It is often said, by non-lawyers, that there are too many lawyers. We might also ask whether there are too many law professors, and whether the supply of scholarship produced by those law professors exceeds any conceivable demand. This issue was highlighted for me today when I received the most recent Current Index of Legal Periodicals (CILP), which is published once every week or two and includes citations to all the new articles and papers that law professors like me, as well as law students, are publishing. The December 4, 2009 issue contains references to 31 new issues of law journals (every law school publishes up to three or four distinct journals, plus various associations of legal scholars have their own journals), including a total of 304 (by my quick count) articles, essays, lectures, case notes, and book reviews.

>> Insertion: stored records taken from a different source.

radii and 0.7 Å of both atoms' shortest: Ge–O 3.1 per nm² at 1.86–2.02 Å, Te–Gd 5.5 per nm² at 3.16–3.73 Å, Ge–Gd 2.5 per nm² at 3.18–3.58 Å", "structure": {"cell_A": [[9.281, 0.0, 0.0], [3.094, 17.5, 0.0], [0.0, 0.0, 53.76]], "symbols": "Gd O O O Gd Gd O O O Gd O Gd O O Gd Gd O O Gd O Gd O O O Gd Gd O O O Gd O Gd O O Gd Gd O O Gd O Gd O O O Gd Gd O O O Gd O Gd O O Gd Gd O O Gd O Gd O O O Gd Gd O O O Gd O Gd O O Gd Gd O O Gd O Gd O O O Gd Gd O O O Gd O Gd O O Gd Gd O O Gd O Gd O O O Gd Gd O O O Gd O Gd O O Gd Gd O O Gd O Gd O O O Gd Gd O O O Gd O Gd O O Gd Gd O O Gd O Gd O O O Gd Gd O O O Gd O Gd O O Gd Gd O O Gd O Gd O O O Gd Gd O O O Gd O Gd O O Gd Gd O O Gd O Gd O O O Gd Gd O O O Gd O Gd O O Gd Gd O O Gd O Ge Te Ge Te Ge Te Ge Te Ge Te Ge Te Ge Te Ge Te Ge Te Ge Te Ge Te Ge Te Ge Te Ge Te Ge Te Ge Te Ge Te Ge Te Ge Te Ge Te Ge Te Ge Te Ge Te Ge Te Ge Te Ge Te Ge Te Ge Te Ge Te Ge Te Ge Te Ge Te Ge Te Ge Te Ge Te Ge Te Ge Te Ge Te Ge Te Ge Te Ge Te Ge Te Ge Te Ge Te Ge Te Ge Te Ge Te Ge Te Ge Te Ge Te Ge Te Ge Te Ge Te Ge Te Ge Te Ge Te Ge Te Ge Te Ge Te Ge Te Ge Te Ge Te Ge Te Ge Te Ge Te Ge Te Ge Te Ge Te Ge Te Ge Te Ge Te Ge Te", "substrate_atoms": 200, "positions_from_the_learned_potential_A": [[1.77, 5.19, 6.64], [5.5, 8.12, 6.61], [5.23, 0.87, 6.57], [3.97, 5.2, 6.69], [4.45, 2.97, 6.84], [7.5, 7.34, 6.84], [6.57, 3.3, 6.98], [2.1, 3.13, 6.91], [8.86, 5.6, 6.8], [7.39, 1.2, 6.99], [8.52, 8.65, 8.17], [4.45, 6.7, 8.19], [2.08, 6.52, 8.31], [8.79, 2.3, 8.46], [7.77, 4.33, 8.43], [7.7, 17.49, 8.49], [6.69, 6.4, 8.6], [4.06, 2.18, 8.84], [1.71, 2.02, 8.77], [6.86, 0.11, 8.84], [7.95, 7.49, 10.19], [6.68, 3.29, 10.23], [4.11, 5.67, 10.21], [8.81, 5.33, 10.32], [1.74, 5.74, 10.41], [7.92, 1.39, 10.4], [2.07, 3.52, 10.47], [10.11, 7.92, 10.56], [0.86, 0.79, 10.57], [4.46, 3.44, 10.63], [3.95, 8.74, 11.92], [7.54, 4.51, 12.0], [6.93, 6.8, 12.01], [3.83, 1.87, 12.14], [4.64, 6.56, 12.24], [1.55, 2.19, 12.24], [8.54, 2.5, 12.33], [2.35, 6.32, 12.46], [1.74, 8.61, 12.48], [5.33, 4.38, 12.56], [7.93, 0.96, 13.9], [2.24, 3.55, 13.97], [8.43, 5.19, 13.98], [1.01, 0.88, 14.06], [7.54, 7.38, 14.13], [4.45, 3.01, 14.13], [9.77, 7.81, 14.2], [5.18, 7.49, 14.29], [5.7, 1.11, 14.3], [1.35, 5.61, 14.37], [5.45, 4.3, 15.71], [1.35, 2.32, 15.79], [8.27, 2.14, 15.8], [2.6, 6.7, 15.93], [4.64, 0.0, 16.03], [7.73, 4.38, 16.03], [3.58, 2.05, 16.12], [7.2, 6.61, 16.25], [4.83, 6.43, 16.27], [10.02, 4.45, 16.35], [4.83, 3.14, 17.68], [9.77, 7.64, 17.76], [1.01, 1.26, 17.77], [5.7, 0.94, 17.85], [7.93, 1.37, 17.92], [1.74, 5.74, 17.92], [5.18, 7.87, 17.99], [7.04, 3.56, 18.08], [3.95, 5.2, 18.09], [7.54, 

those, only the dichalcogenides of Mo and W, PtSe₂, InSe and GaSe were compared. The other properties, the metallic compounds and most of the other contacts weren't.", "properties": {"electron barrier": {"bar": "missed, with an error of 0.23 eV in a change of contact in spectra, against 0.20 for predicting no change, though it met the bar in devices and, over all the spectra, for a change of channel", "least_change_taken_as_resolved": "0.45 eV"}, "hole barrier": {"bar": "missed, with an error of 0.23 eV in a change of contact in spectra, against 0.20 for predicting no change, though it met the bar in devices and, over all the spectra, for a change of channel", "least_change_taken_as_resolved": "0.45 eV"}}, "failed": {"a barrier's change between two contacts, against spectra": "an error in a change of 0.23 eV, against a bar of 0.40 and 0.20 for predicting no change, though it beat that against devices"}}, "limits": "This is an ideal, clean and static contact to an undoped sheet, unlike a metal that is evaporated straight onto one. The free sheet's edges are moved rigidly, which leaves out the contact's screening of the gap and the mixing of their states. Barriers read from transistors can be far lower. Only pure Fe, Co and Ni have spin, and no charge density wave is looked for, though a contact's free top layer can relax into one. The sheet can shift one thin slab's work function by up to about 0.3 eV.", "definitions": "The electron barrier is the sheet's conduction edge less the Fermi level, and the hole barrier the Fermi level less its valence edge. The spacing is between the two facing planes of atoms. The work of separation parts the two without letting either relax.", "free_sheet": {"structure": "ZrSe₃ type", "lattice_A": [3.635, 5.155], "ionisation_energy_eV": 6.634, "electron_affinity_eV": 4.61}, "values": {"electron_barrier_eV": 0.382, "hole_barrier_eV": 1.642, "work_function_of_slab_underside_eV": 5.264, "vacuum_level_change_on_adding_sheet_eV": -0.274, "rigid_work_of_separation_J_per_m2": 0.331, "spacing_between_outer_planes_A": 3.229}, "cells": [{"contact_thickness": "9 planes", "contact_strains": [-0.0086, -0.0314], "area_A2": 93.68, "weight": 0.5, "values": {"electron_barrier_eV": 0.455, "hole_barrier_eV": 1.569, "work_function_of_slab_underside_eV": 5.325, "vacuum_level_change_on_adding_sheet_eV": -0.263, "rigid_work_of_separation_J_per_m2": 0.325, "spacing_between_outer_planes_A": 3.242}, "largest_force_eV_per_A": 0.017, "structure_from_learned_potential": {"cell_A": [[3.635, 0.0, 0.0], [0.0, 25.774, 0.0], [0.0, 0.0, 30.895]], "symbols": ["Zr", "Zr", "S", "S", "S", "S", "S", "S", "Zr", "Zr", "S", "S", "S", "S", "S", "S", "Zr", "Zr", "S", "S", "S", "S", "S", "S", "Zr", "Zr", "S", "S", "S", "S", "S", "S", "Zr", "Zr", "S", "S", "S", "S", "S", "S", "Si", "Si", "Si", "Si", "Si", "Si", "Si", "Si", "Co", "Co", "Co", "Co", "Co", "Co", "Co", "Co", "Si", "Si", "Si", "Si", "Si", "Si", "Si", "Si", "Si", "Si", "Si", "Si", "Si", "Si", "Si", "Si", "Co", "Co", "Co", "Co", "Co", "Co", "Co", "Co", "Si", "Si", "Si", "Si", "Si", "Si", "Si", "Si", "Si", "Si", "Si", "Si", "Si", "Si", "Si", "Si", "Co", "Co", "Co", "Co", "Co", "Co", "Co", "Co", "Si", "Si", "Si", "Si", "Si", "Si", "Si", "Si"], "positions_A": [[0.125, 0.432, 22.325], [1.939, 3.011, 19.553], [0.123, 1.989, 17.96], [1.941, 1.46, 23.895], [0.119, 4.053, 17.989], [1.942, 4.558, 23.892], [0.124, 3.009, 21.407], [1.942, 5.588, 20.446], [0.125, 5.588, 22.321], [1.939, 8.156, 19.524], [0.121, 7.123, 17.923], [1.94, 6.625, 23.888], [0.121, 9.186, 17.935], [1.942, 9.704, 23.867], [0.124, 8.163, 21.373], [1.942, 10.74, 20.418], [0.125, 10.74, 22.298], [1.937, 13.325, 19.53], [0.121, 12.312, 17.914], [1.94, 11.77, 23.867], [0.117, 14.38, 17.972], [1.942, 14.86, 23.892], [0.123, 13.317, 21.382], [1.942, 15.898, 20.453], [0.125, 15.896, 22.325], [1.94, 18.473, 19.54], [0.128, 17.413, 17.987], [1.94, 16.928, 23.893], [0.117, 19.476, 17.916], [1.943, 20.018, 23.877], [0.125, 18.476, 21.39], [1.944, 21.052, 20.429], [0.126, 21.053, 22.309], [1.942, 23.635, 19.537], [0.131, 22.604, 17.946], [1.941, 22.084, 23.878], [0.119, 24.667, 17.952], [1.942, 25.168, 23.893], [0.127, 23.628, 21.387], [1.943, 26.206, 20.449], [1.815, 22.534, 14.579], [-0.001, 19.32, 14.601], [1.817, 16.088, 14.592], [-0.0, 12.867, 14.594], [1.816, 9.644, 14.588], [0.0, 6.433, 14.605], [1.818, 3.203, 14.581], [-0.001, -0.022, 14.595], [1.817, 20.4, 13.938], [-0.001, 17.183, 13.942], [1.818, 13.956, 13.944], [-0.002, 10.734, 13.933], [1.818, 7.513, 13.94], [-0.0, 4.297, 13.938], [1.817, 1.068, 13.944], [-0.003, 23.623, 13.927], [0.001, 21.487, 13.108], [1.818, 18.269, 13.111], [0.001, 15.047, 13.112], [1.817, 11.825, 13.109], [0.001, 8.6, 13.11], [1.818, 5.384, 13.11], [0.001, 2.159, 13.111], [1.816, 24.713, 13.108], [0.0, 23.626, 11.632], [1.817, 20.404, 11.632], [0.0, 17.183, 11.632], [1.817, 13.961, 11.632], [0.0, 10.739, 11.632], [1.817, 7.517, 11.632], [0.0, 4.296, 11.632], [1.817, 1.074, 11.632], [0.0, 21.478, 10.804], [1.817, 18.257, 10.804], [0.0, 15.035, 10.804], [1.817, 11.813, 10.804], [0.0, 8.591, 10.804], [1.817, 5.37, 10.804], [0.0, 2.148, 10.804], [1.817, 24.7, 10.804], [1.817, 22.552, 9.974], [0.0, 19.33, 9.974], [1.817, 16.109, 9.974], [0.0, 12.887, 9.974], [1.817, 9.665, 9.974], [0.0, 6.444, 9.974], [1.817, 3.222, 9.974], [0.0, 0.0, 9.974], [1.817, 24.7, 8.491], [3.635, 21.478, 8.491], [1.817, 18.257, 8.491], [3.635, 15.035, 8.491], [1.817, 11.813, 8.491], [3.635, 8.591, 8.491], [1.817, 5.37, 8.491], [0.0, 2.148, 8.491], [1.817, 22.552, 7.656], [0.0, 19.33, 7.656], [1.817, 16.109, 7.656], [0.0, 12.887, 7.656], [1.817, 9.665, 7.656], [0.0, 6.444, 7.656], [1.817, 3.222, 7.656], [0.0, 0.0, 7.656], [0.0, 23.626, 7.0], [1.817, 20.404, 7.0], [0.0, 17.183, 7.0], [1.817, 13.961, 7.0], [0.0, 10.739, 7.0], [1.817, 7.517, 7.0], [0.0, 4.296, 7.0], [1.817, 1.074, 7.0]]}, "structure_after_dft": {"cell_A": [[3.635, 0.0, 0.0], [0.0, 25.774, 0.0], [0.0, 0.0, 30.895]], "symbols": ["Zr", "Zr", "S", "S", "S", "S", "S", "S", "Zr", "Zr", "S", "S", "S", "S", "S", "S", "Zr", "Zr", "S", "S", "S", "S", "S", "S", "Zr", "Zr", "S", "S", "S", "S", "S", "S", "Zr", "Zr", "S", "S", "S", "S", "S", "S", "Si", "Si", "Si", "Si", "Si", "Si", "Si", "Si", "Co", "Co", "Co", "Co", "Co", "Co", "Co", "Co", "Si", "Si", "Si", "Si", "Si", "Si", "Si", "Si", "Si", "Si", "Si", "Si", "Si", "Si", "Si", "Si", "Co", "Co", "Co", "Co", "Co", "Co", "Co", "Co", "Si", "Si", "Si", "Si", "Si", "Si", "Si", "Si", "Si", "Si", "Si", "Si", "Si", "Si", "Si", "Si", "Co", "Co", "Co", "Co", "Co", "Co", "Co", "Co", "Si", "Si", "Si", "Si", "Si", "Si", "Si", "Si"], "positions_A": [[0.124, 0.432, 22.295], [1.94, 3.009, 19.543], [0.12, 1.993, 17.952], [1.942, 1.464, 23.865], [0.127, 4.062, 18.001], [1.94, 4.562, 23.869], [0.123, 3.009, 21.413], [1.94, 5.589, 20.43], [0.122, 5.592, 22.297], [1.938, 8.157, 19.513], [0.118, 7.111, 17.946], [1.94, 6.633, 23.863], [0.123, 9.179, 17.926], [1.939, 9.709, 23.832], [0.121, 8.166, 21.38], [1.939, 10.743, 20.39], [0.122, 10.744, 22.263], [1.939, 13.329, 19.508], [0.123, 12.304, 17.924], [1.939, 11.779, 23.831], [0.12, 14.374, 17.95], [1.94, 14.856, 23.859], [0.122, 13.321, 21.379], [1.94, 15.899, 20.424], [0.123, 15.894, 22.291], [1.942, 18.476, 19.536], [0.128, 17.422, 17.995], [1.94, 16.927, 23.862], [0.12, 19.489, 17.934], [1.942, 20.019, 23.854], [0.124, 18.478, 21.402], [1.942, 21.054, 20.413], [0.125, 21.054, 22.286], [1.944, 23.633, 19.524], [0.128, 22.603, 17.945], [1.942, 22.089, 23.856], [0.127, 24.67, 17.951], [1.942, 25.168, 23.864], [0.126, 23.63, 21.393], [1.942, 26.206, 20.424], [1.817, 22.526, 14.707], [0.0, 19.326, 14.712], [1.818, 16.087, 14.713], [0.0, 12.861, 14.707], [1.817, 9.647, 14.708], [0.0, 6.432, 14.719], [1.819, 3.201, 14.697], [0.0, -0.02, 14.72], [1.818, 20.402, 13.98], [0.0, 17.186, 13.989], [1.818, 13.957, 13.989], [-0.001, 10.738, 13.97], [1.818, 7.515, 13.99], [0.0, 4.299, 13.983], [1.818, 1.07, 13.987], [-0.001, 23.626, 13.98], [0.001, 21.494, 13.125], [1.817, 18.27, 13.125], [0.0, 15.051, 13.129], [1.816, 11.828, 13.123], [0.0, 8.604, 13.127], [1.817, 5.386, 13.125], [0.001, 2.161, 13.127], [1.816, 24.715, 13.125], [0.0, 23.626, 11.675], [1.817, 20.404, 11.675], [0.0, 17.183, 11.675], [1.817, 13.961, 11.675], [0.0, 10.739, 11.675], [1.817, 7.517, 11.675], [0.0, 4.296, 11.675], [1.817, 1.074, 11.675], [0.0, 21.478, 10.812], [1.817, 18.257, 10.812], [0.0, 15.035, 10.812], [1.817, 11.813, 10.812], [0.0, 8.591, 10.812], [1.817, 5.37, 10.812], [0.0, 2.148, 10.812], [1.817, 24.7, 10.812], [1.817, 22.552, 9.95], [0.0, 19.33, 9.95], [1.817, 16.109, 9.95], [0.0, 12.887, 9.95], [1.817, 9.665, 9.95], [0.0, 6.444, 9.95], [1.817, 3.222, 9.95], [0.0, 0.0, 9.95], [1.817, 24.7, 8.498], [3.635, 21.478, 8.498], [1.817, 18.257, 8.498], [3.635, 15.035, 8.498], [1.817, 11.813, 8.498], [3.635, 8.591, 8.498], [1.817, 5.37, 8.498], [0.0, 2.148, 8.498], [1.817, 22.552, 7.64], [0.0, 19.33, 7.64], [1.817, 16.109, 7.64], [0.0, 12.887, 7.64], [1.817, 9.665, 7.64], [0.0, 6.444, 7.64], [1.817, 3.222, 7.64], [0.0, 0.0, 7.64], [0.0, 23.626, 6.915], [1.817, 20.404, 6.915], [0.0, 17.183, 6.915], [1.817, 13.961, 6.915], [0.0, 10.739, 6.915], [1.817, 7.517, 6.915], [0.0, 4.296, 6.915], [1.817, 1.074, 6.915]]}}, {"contact_thickness": "12 planes", "contact_strains": [-0.0086, -0.0314], "area_A2": 93.68, "weight": 0.5, "values": {"electron_barrier_eV": 0.309, "hole_barrier_eV": 1.714, "work_function_of_slab_underside_eV": 5.203, "vacuum_level_change_on_adding_sheet_eV": -0.286, "rigid_work_of_separation_J_per_m2": 0.338, "spacing_between_outer_planes_A": 3.216}, "largest_force_eV_per_A": 0.007, "structure_from_learned_potential": {"cell_A": [[3.635, 0.0, 0.0], [0.0, 25.774, 0.0], [0.0, 0.0, 34.049]], "symbols": ["Zr", "Zr", "S", "S", "S", "S", "S", "S", "Zr", "Zr", "S", "S", "S", "S", "S", "S", "Zr", "Zr", "S", "S", "S", "S", "S", "S", "Zr", "Zr", "S", "S", "S", "S", "S", "S", "Zr", "Zr", "S", "S", "S", "S", "S", "S", "Si", "Si", "Si", "Si", "Si", "Si", "Si", "Si", "Co", "Co", "Co", "Co", "Co", "Co", "Co", "Co", "Si", "Si", "Si", "Si", "Si", "Si", "Si", "Si", "Si", "Si", "Si", "Si", "Si", "Si", "Si", "Si", "Co", "Co", "Co", "Co", "Co", "Co", "Co", "Co", "Si", "Si", "Si", "Si", "Si", "Si", "Si", "Si", "Si", "Si", "Si", "Si", "Si", "Si", "Si", "Si", "Co", "Co", "Co", "Co", "Co", "Co", "Co", "Co", "Si", "Si", "Si", "Si", "Si", "Si", "Si", "Si", "Si", "Si", "Si", "Si", "Si", "Si", "Si", "Si", "Co", "Co", "Co", "Co", "Co", "Co", "Co", "Co", "Si", "Si", "Si", "Si", "Si", "Si", "Si", "Si"], "positions_A": [[3.626, 25.257, 25.478], [5.441, 27.827, 22.684], [3.628, 26.794, 21.093], [5.442, 26.293, 27.046], [3.62, 28.857, 21.098], [5.444, 29.378, 27.019], [3.627, 27.833, 24.534], [5.444, 30.411, 23.57], [3.627, 30.411, 25.449], [5.442, 32.993, 22.674], [3.628, 31.976, 21.058], [5.442, 31.444, 27.018], [3.621, 34.041, 21.106], [5.443, 34.524, 27.04], [3.627, 32.986, 24.525], [5.444, 35.563, 23.599], [3.626, 35.562, 25.473], [5.442, 38.14, 22.695], [3.627, 37.092, 21.131], [5.442, 36.591, 27.042], [3.622, 39.16, 21.094], [5.444, 39.688, 27.033], [3.627, 38.142, 24.547], [5.444, 40.721, 23.586], [3.627, 40.721, 25.464], [5.442, 43.301, 22.688], [3.628, 42.264, 21.102], [5.442, 41.755, 27.03], [3.622, 44.328, 21.094], [5.444, 44.835, 27.041], [3.627, 43.296, 24.537], [5.444, 45.873, 23.597], [3.626, 45.874, 25.473], [5.441, 48.453, 22.704], [3.627, 47.427, 21.112], [5.442, 46.902, 27.044], [3.619, 49.491, 21.138], [5.443, 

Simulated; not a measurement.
{"formula": "MgGa4O7", "space_group": "C2/c", "property": "doping limits", "method": {"name": "r²SCAN supercells of the charged native defects, at one k-point, corrected for their size, and set against HSE06's band edges", "program": "VASP 6.6.1, with our DFT code for the band edges and the permittivity, and pydefect 0.10.1 for the correction", "known_error": "Where two crystals' limits differed by 0.75 eV or more, the one with the lower value had reached the higher measured carrier density in 26 of 26 p-type pairs, mostly against three oxides, and 36 of 47 n-type ones, and in wide gaps the limits can be too hopeful by 0.7 eV or more."}, "notes": ["The limits are from vacancies of Mg, Ga and O; interstitial Mg, Ga and O; the antisites O on Mg, O on Ga, Mg on O, Ga on O, Ga on Mg and Mg on Ga. Of the sites of O, only three were calculated. Net charges are in brackets, with any spin. With its electrons paired, each is taken at its usual charges, or, if it has none, at growing charges of both signs, up to one that is too great for it, and beyond 4 only as far as its ions' full charges lead. Unpaired electrons are tried where one of those states has a level for them. A listed state needn't be the defect's stable one anywhere in the gap, and at a high charge may include carriers that the host traps beside it. The supercell has 96 atoms, and its images lie 10.4 Å apart. There, at one mean-value k-point, away from Γ, VASP relaxed 117 defect structures with PBEsol, and then, with r²SCAN, each defect's best at each charge that it held. A relaxation stops, often at its first step in the second functional, once it is predicted to gain under 4 meV more in the first or 8 meV in the second, and that gain is counted. One that runs out of steps may have up to 50 meV left. The size correction (after Kumagai and Oba) uses a static permittivity of 6 to 26 by axis.", "A limit is the Fermi level at which the first of these native defects costs nothing, and says nothing of whether a dopant dissolves or is shallow.", "The remaining notes are on the crystal's structure and ground state.", "The gap in r²SCAN is typically 20 to 30% too narrow, by our tests."], "caution": "Some of these results are doubtful; see the notes after them.", "structure": {"cell": {"a": 12.581, "b": 8.856, "c": 5.471, "beta": 104.97}, "sites": [["Mg", "4e", 0, 0.2194, 0.25], ["Ga", "8f", 0.1212, 0.4359, 0.7133], ["Ga", "8f", 0.1465, 0.0836, 0.8319], ["O", "4e", 0, 0.4541, 0.25], ["O", "8f", 0.1014, 0.2414, 0.6141], ["O", "8f", 0.1053, 0.0849, 0.1302], ["O", "8f", 0.1994, 0.4364, 0.0553]], "relaxed_in": "r²SCAN", "starting_structure": "a guess, made by putting other elements into another crystal's structure, and relaxing or resizing it with learned potentials"}, "values": {"host_band_gap_eV": 4.5, "p_type_limit_above_valence_band_eV": 2.31, "n_type_limit_below_conduction_band_eV": -0.2, "growth_for_these_limits": "the best for each doping"}, "ground_state": {"method": "r²SCAN", "program": "our DFT code", "energy_above_hull_meV_per_atom": 41, "magnetic_order": "none"}, "notes_on_the_results": {"notes": ["Aligned by the mean electrostatic potential, HSE06's valence-band top lies 0.81 eV below r²SCAN's, and its conduction-band bottom 0.37 eV above r²SCAN's, whose gap is 3.33 eV with the supercell's settings. The chemical potentials are bounded by the crystal's competing phases, calculated in our DFT code with r²SCAN at 0 K, and by O₂ at 1000 K and 1 bar, with free energies from CODATA and the NIST-JANAF tables. Any lower form of its own formula is ignored. These energies put the crystal 41 meV per atom above its competing phases of other formulas, so it is taken as level with them, which narrows the chemical potentials' range or fixes them.", "p-type limit: 2.31 eV, counted from the valence-band top into the gap. With the Fermi level there, Ga on Mg (+) costs nothing. This is with chemical potentials, counted from the elements at 0 K, of −5.21 eV for Mg, −3.57 eV for Ga and −1.10 eV for O, in equilibrium with O₂ gas at 1000 K and 1 bar, solid Ga₂O₃ from the Materials Project and solid MgGa₂O₄ from OQMD. The limit depends on how stable solid MgGa₂O₄ really is, for which only a predicted structure was used.", "In that growth, with the Fermi level at the valence-band top, the formation energies, in the order in which the donors would pin it, are −2.31 eV for Ga on Mg (+), −3.24 eV for interstitial Mg (2+), −4.04 eV for interstitial Ga (3+), −2.15 eV for the O vacancy (2+), −4.13 eV for Mg on O (4+), −3.82 eV for Ga on O (5+), −2.39 eV for Ga on O (4+, spin 1/2), −1.43 eV for Mg on O (3+, spin 1/2), −1.39 eV for Ga on O (3+), −0.76 eV for interstitial Ga (2+, spin 1/2), 0.30 eV for Mg on O (2+), 2.16 eV for Ga on O (2+, spin 1/2), 5.02 eV for O on Ga (3+), 1.97 eV for interstitial Ga (+), 5.00 eV for O on Mg (2+), 5.01 eV for O on Ga (2+, spin 1/2), 5.05 eV for Ga on O (+), 5.23 eV for O on Mg (+, spin 1/2) and 5.78 eV for O on Ga (+). Where a defect costs more at a greater charge, by these energies it never takes that charge with the Fermi level in the gap. Ga on Mg (+) has 5 O at 1.92 to 2.00 Å, where Mg had 5 O at 2.01 to 2.08 Å.", "n-type limit: −0.20 eV, counted from the conduction-band bottom into the gap, and so inside the band. Only with the Fermi level there would Mg on Ga (−) cost nothing. In a gap this wide, the error in that edge leaves it open whether n-type doping is hindered. This is with chemical potentials, counted from the elements at 0 K, of −2.95 eV for Mg, −0.18 eV for Ga and −3.36 eV for O, in equilibrium with solid Ga₂O₃ from the Materials Project, solid MgGa₂O₄ from OQMD and solid GaO from our own calculations. The limit depends on how stable solid MgGa₂O₄ and solid GaO really are, for which only a predicted structure was used.", "In that growth, with the Fermi level at the conduction-band bottom, the formation energies, in the order in which the acceptors would pin it, are 0.20 eV for Mg on Ga (−), 2.43 eV for the Ga vacancy (3−), 1.81 eV for interstitial O (2−), 2.25 eV for the Mg vacancy (2−), 5.08 eV for O on Mg (4−), 4.26 eV for Ga on O (3−), 3.83 eV for the Ga vacancy (2−, spin 1/2), 3.95 eV for Ga on O (2−, spin 1/2), 6.04 eV for O on Mg (3−, spin 1/2), 6.77 eV for O on Ga (3−), 3.24 eV for interstitial O (−, spin 1/2), 3.35 eV for Ga on O (−), 7.03 eV for O on Mg (2−), 7.13 eV for O on Ga (2−, spin 1/2), 4.68 eV for the Mg vacancy (−, spin 1/2), 8.65 eV for O on Mg (−, spin 1/2) and 9.84 eV for O on Ga (−). Where a defect costs more at a greater charge, by these energies it never takes that charge with the Fermi level in the gap. For O on Ga (5−) there is only a rough estimate from PBEsol, by which it would pin the Fermi level later. Mg on Ga (−) has 4 O at 1.88 to 1.96 Å, where Ga had 4 O at 1.80 to 1.88 Å.", "HSE06 often falls short in a gap this wide. DD-RSH-CAM, a hybrid whose exact exchange follows the crystal's screening in r²SCAN, puts the band edges 6.5 eV apart, by our DFT code and without spin–orbit coupling. In oxides that is often 0.5 eV or more too wide. With its edges in place of HSE06's, the same defects would give a p-type limit of 3.79 eV and an n-type limit of 0.30 eV. In our tests on four oxides and nitrides, published n-type limits lay within about 0.2 eV of DD-RSH-CAM's, and three p-type ones between the two hybrids'.", "O on Mg (4+) and O on Mg (3+) are left out, since each doesn't hold that charge here, and takes electrons from the valence band or from distant atoms. Mg on O (2−), Mg on O (−) and Ga on Mg (−) are left out, since each doesn't hold that charge here, and gives electrons to the conduction band or to distant atoms. Whether a defect holds a charge was tested only in PBEsol or r²SCAN, so a state that is left out might be held with the Fermi level between r²SCAN's band edge and HSE06's. The n-type limit lies beyond r²SCAN's own band edge, so such a state could pin the Fermi level sooner. One of the runs for O on Ga (3−) gave no usable energy, so a cheaper form may have been missed."]}, "run_times": {"this_property": ["Our DFT code, r²SCAN single point (24 atoms, 36 k-points): 10 s on 4 vCPUs (Intel Xeon).", "Our DFT code, HSE06 single point with band energies (24 atoms, 30 k-points, bands at 2 k-points): 93 s on 16 vCPUs (Intel Xeon).", "Our DFT code, r²SCAN single point with band energies (24 atoms, 64 k-points, bands at 4 k-points): 21 s on 4 vCPUs (Intel Xeon).", "Our DFT code, r²SCAN DFPT Γ-point phonons, permittivity and Born charges with their ground state (24 atoms, 36 k-points, further k-points of its own for the field's response): 65 s on 16 vCPUs (AMD EPYC).", "pydefect, finite-size charge corrections, 152 runs: 2 to 6 s each on 4 vCPUs, summing to 7.0 min.", "Our DFT code, r²SCAN DFPT permittivity and Born charges with their ground state (24 atoms, 36 k-points, further k-points of its own for the field's response): 33 s on 16 vCPUs (AMD EPYC).", "Our DFT code, RPA@r²SCAN dielectric matrix at one q-point with its ground state (24 atoms, 2 k-points, 1,228 empty bands, 150 eV screening cutoff): 51 s on 16 vCPUs (Intel Xeon).", "Our DFT code, DD-RSH-CAM single point (24 atoms, 30 k-points): 2.0 min on 16 vCPUs (Intel Xeon).", "Our DFT code, DD-RSH-CAM's screened stand-in single point with band energies (24 atoms, 30 k-points, bands at 2 k-points): 2.7 min on 16 vCPUs (Intel Xeon).", "Its runs, timed or not, include those on the perfect crystal, and any on an element, but not those behind its hull of competing phases."]}}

Many of those articles are excellent, some may even be ground breaking; many others are not so good. For the most part, I (presumably like most of my colleagues) scan the CILP looking for articles that directly relate to my current research projects; I simply don't have time to even look at other pieces, unless they are authored by friends or favorite scholars. More importantly, as I scan the CILP, I imagine hundreds of other legal scholars (and possibly a few intellectually curious judges or lawyers) scanning the CILP and moving right past my own articles, as if they do not even exist. It makes me wonder why I bother to write (and, believe me, writing is a bother). Of course, I have to write anyway. It's simply what I do, part of who I am.
In any case, I'd like to take this opportunity to apologize to all my colleagues in the legal academy who put their hearts and minds into writing important and interesting articles and essays that I will never have the time to read.